My beloved cousin Elizabeth had a big milestone birthday last summer, and I just sent her a present a couple of weeks ago. She’s one of my favorite people on the planet, she has fabulous taste, and she’s not really into “stuff” — so it took me months to find something I thought she’d genuinely like and that I could afford. I bought her one of these fabulous black Chamba clay pots — it’s lovely, useful, handmade — all the kinds of things that make Elizabeth happy. Plus, it’s fun to get an unexpected present.
But I can’t exactly do that with Christmas. Christmas is in many ways about presents. And I love presents — I love thinking about what someone would really like, and finding that for them, and watching as they open something wonderful and surprising. What I don’t love are placeholder presents — those random objects we all buy at the last minute because we’ve got to buy something.
I’ve been sending food to my far-away family the last few years — I try to send cheese or hors d’oeuvres to my Mom and my Aunt Daphne and Uncle Denny — that way they can all have a little bit of me there for Christmas dinner even if I can’t be there. Or for my grandmother, who has proven for the last 30 years that it is indeed possible to live to a ripe old age eating nothing but chocolate — I make her truffles out of the darkest chocolate I can find with just a little bit of chili in them.
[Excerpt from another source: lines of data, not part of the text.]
When the (110) facet of MoMn2Ga in P4/mmm (6.3 Å thick layer) is calculated with PBEsol (remark: doubtful), the γ_surf is 2.16 J m⁻².
We ran PBEsol on Cs2RbCr3Se6 in Cm and found that its compression modulus is 48 GPa.
When the (110) facet of TiTaMo2 in P4mm (11.1 Å thick layer) is calculated with HSE06, the DOS within ~0.2 eV of EF is 0.691 states/eV per atom.
We ran r2SCAN+rVV10 on a Zn-for-Tl substitution in PdAgTl2Cl6 in Fm-3m (on 1 of 8 sublattice sites) (remark: doubtful) and found that its DOS within ~0.4 eV of EF is 0.314 states/eV per atom.
We ran r2SCAN+rVV10 on MnCoNiSe3 in P21/m (remark: doubtful) and found that its calculated band gap is 0.00 eV.
We ran r2SCAN on CdHg4STe4 in Imm2 and found that its formation energy per atom is -0.27 eV/atom.
We ran MACE-MPA-0+D3(BJ) (machine-learned potential) on K2Li2SnTe4 in Fmm2 and found that its formation energy per atom is -0.80 eV/atom.
We ran HSE06 on a Sn-for-Ga substitution (next to 3 As and 1 P) in Ga3Al2P2As3 in C2 (on 1 of 9 sublattice sites) (remark: doubtful: the cell isn't fully relaxed) and found that its substitutional energy is 2.03 eV.
When the (110) facet of Zr4Ag in I4/m (15.1 Å thick layer) is calculated with PBEsol, the electron work function is 3.45 eV.
We ran SevenNet-0 (machine-learned potential) on TiIrCoSi in F-43m (remark: not the ground state) and found that its elastic tensor component C11 is 214.9 GPa, its elastic tensor component C12 is 221.7 GPa and its elastic tensor component C44 is 15.93 GPa.
When a Pd-for-Hf substitution in B1 hafnium(III) nitride (on 1 of 16 sublattice sites) is calculated with r2SCAN, the cell length a is 4.542 Å, the mean dopant–neighbour distance over the 6 closest atoms is 2.436 Å and the relative change in volume per atom is 1.122 %.
When the (110) surface of PbBiO2Cl in Cmcm (5.1 Å film) is calculated with HSE06, the ionization potential (IP) is 5.99 eV.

But there are still things that need to be purchased, and people for whom one can’t figure out what to buy. What are all of you doing to keep the madness at bay? Anyone have any useful strategies for those of us who didn’t shop all year and stash things in some closet someplace? December is here, the madness is descending even on our quiet little town, and I’m feeling the jungle drums of panic beginning to beat.